The strlit type represents a first-class type for immutable string literals that don't ever need to be memory-allocated at runtime, and can be passed around & assigned without copying. Off the top of my head, these are useful for specifying tokens for equality-testing during parsing. (Also, strlit should be the type returned by $anEnum.)

The strlit type also meaningfully represents the string type that is stored in a const variable, in addition to InstantiationInfo.filename and a hypothetical someproc.__name__.

The proposed \0-termination of strlit (when targetting the C backend) is intended to ensure that strlit can actually be compiled to a const char [] when you're compiling to C...

The istr type is intended to satisfy a section of programmers (including myself) who for whatever reason prefer to express some programming solutions in terms of immutable strings (ie, expressiveness) that can be passed around & assigned without copying (ie, efficiency of CPU & memory).

The proposed design of the istr type implements some amount of Short String Optimization, and ensures that a default-initialized istr instance is a valid instance.

The istr type also enables some (limited) non-copying slicing.

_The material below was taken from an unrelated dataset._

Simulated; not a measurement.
{"formula": "Ti8Co3Al4", "space_group": "P-4m2", "property": "plasma frequency and Fermi velocity", "method": {"name": "r²SCAN", "program": "The DFT code and BoltzTraP2 26.3.1", "known_error": "In our tests on 28 metals, its plasma frequencies missed the measured ones by 13% in the median and were mostly too high, most of all in the magnets Fe and FeSn, at 1.7 and 2.6 times the measured."}, "notes": ["BoltzTraP2 interpolated the bands from 243 irreducible k-points. The sums over the Fermi surface are at 300 K, without spin–orbit coupling. The plasma frequency is Drude's, unscreened. All electrons are taken to have one mean free path λ, which isn't calculated. Correlations that make electrons heavier are left out.", "These are the figures of the magnetic order that is given, and can change much with that order.", "The remaining notes are on the crystal's structure and ground state.", "r²SCAN puts the magnetic metals Cr, Fe and Co too low in energy beside many of their compounds, so one that has been made can seem unstable, most of all where that element is among its competing phases.", "r²SCAN can give a metal moments that are too large, or that the real one lacks, and can choose the wrong order."], "caution": "The crystal's structure or ground state is in some doubt; see the notes after the results.", "values": {"plasma_frequency_eV": 1.8, "rms_fermi_velocity_1e5_m_per_s": 1.73, "resistivity_times_mean_free_path_1e-16_ohm_m2": 29.1, "lowest_plasma_frequency_eV": 1.06, "highest_plasma_frequency_eV": 2.07, "resistivity_times_mean_free_path_along_best_axis_1e-16_ohm_m2": 22.4, "resistivity_times_mean_free_path_along_worst_axis_1e-16_ohm_m2": 72.9, "spin_polarisation_of_current_percent": 1}, "structure": {"cell": {"a": 4.029, "c": 14.26}, "sites": [["Ti", "2e", 0, 0, 0.25], ["Ti", "2f", 0.5, 0.5, 0.2575], ["Ti", "2g", 0, 0.5, 0.1004], ["Ti", "2g", 0, 0.5, 0.5887], ["Co", "1a", 0, 0, 0], ["Co", "1b", 0.5, 0.5, 0], ["Co", "1c", 0.5, 0.5, 0.5], ["Al", "2g", 0, 0.5, 0.3951], ["Al", "2g", 0, 0.5, 0.8926]], "relaxed_in": "r²SCAN", "starting_structure": "a calculated one from the Alexandria database"}, "ground_state": {"method": "r²SCAN", "program": "dft", "energy_above_hull_meV_per_atom": 88, "magnetic_order": "ferromagnetic", "kind_of_order_is_decided_in_this_method": false}, "notes_on_the_results": {"notes": ["The plasma frequency is 2.07 eV in the ab plane and 1.06 along c, with a root mean square of 1.80.", "The resistivity times λ is 22.4 × 10⁻¹⁶ Ω m² in the ab plane and 72.9 along c, with a harmonic mean of 29.1.", "The mean plasma frequency is 1.28 eV for the majority spin and 1.26 eV for the minority spin, which add in squares. In these sums the two spins have 0.30 and 0.34 states per eV and atom, with root-mean-square velocities of 1.81 and 1.66 × 10⁵ m/s. With one relaxation time, the current's spin polarisation is 1%, in favour of the majority spin.", "The remaining notes are on the crystal's structure and ground state.", "The magnetic order is undecided, since the lowest states are too close to rank with confidence."]}, "run_times": {"this_property": ["r²SCAN single point with band energies, 5 runs (15 atoms, 392 k-points, spin-polarised): from 50 s (bands at 243 k-points) to 2.5 min (bands at 320 k-points) on 16 vCPUs, summing to 8.0 min.", "BoltzTraP2, band interpolation and Boltzmann transport, 3 runs (15 atoms, 17 bands): from 4 s (45 irreducible k-points) to 5 s (243 irreducible k-points) on 4 vCPUs (AMD EPYC), summing to 13 s.", "Together these used 2.1 vCPU-hours."]}}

The proposed \0-termination of istr (when targetting the C backend) is intended to make it as easy as possible to use C output functions upon the result of $someType. (I wrestled with this, believe me. I was initially hoping that the C output functions that accept a length instead of a \0 would be sufficient, but I ultimately came to believe that the functionality-coverage of these functions is insufficient.)

The proposed openStr type (which could also be openString) is purely by analogy with openArray (which I actually don't really like as a name), to make it easier to write code that can accept any sort of string for reading.

Forgive my lack of knowledge, but what results of these proposed changes would make the language like D or Java? D never impressed me enough for me to become familiar with it, and I haven't programmed in Java for 16 years (since I was a university undergrad).

I focussed on the feature implementations to demonstrate that what I was suggesting was actually feasible. I'm absolutely happy to go through some examples of what the code would end up looking like.

Araq (orginal) [2015-11-21T09:39:53+01:00] view original

Again, I ask sincerely whether anyone relies upon the result of $nonStringType being mutable in their code.

I know that my code does rely on this.

Are there any other significant breakages that I've missed?

Most likely.

Is there any benefit to the existing behaviour that @someString -> seq[char]? Does anyone ever make use of this?

Not sure, but the question is weird. It's emergent behaviour of @ and Nim's typing rules.

Is there any benefit at all to the existing behaviour that var s: string and var st: seq[T] are both default-initialized to invalid states by the language? To me, this is a language flaw.

nil as a special default state for pointers/string/seq/procs is IMO a different topic and I'm actively working on a branch where not nil becomes the default. So please leave out nil in the discussion of how Nim's strings suck.

The strlit type represents a first-class type for immutable string literals that don't ever need to be memory-allocated at runtime, and can be passed around & assigned without copying.

I can do that with today's language. There is also cstring which already acts like your strlit as far as I can tell.

jboy (orginal) [2015-11-21T10:06:08+01:00] view original

I know that my code does rely on this.

Interesting. Do you ever use $ in a situation where you couldn't use a regex to convert $ -> @$?

Most likely.

Please elaborate. I have no desire to trash Nim, so I would like to consider & address all the problems.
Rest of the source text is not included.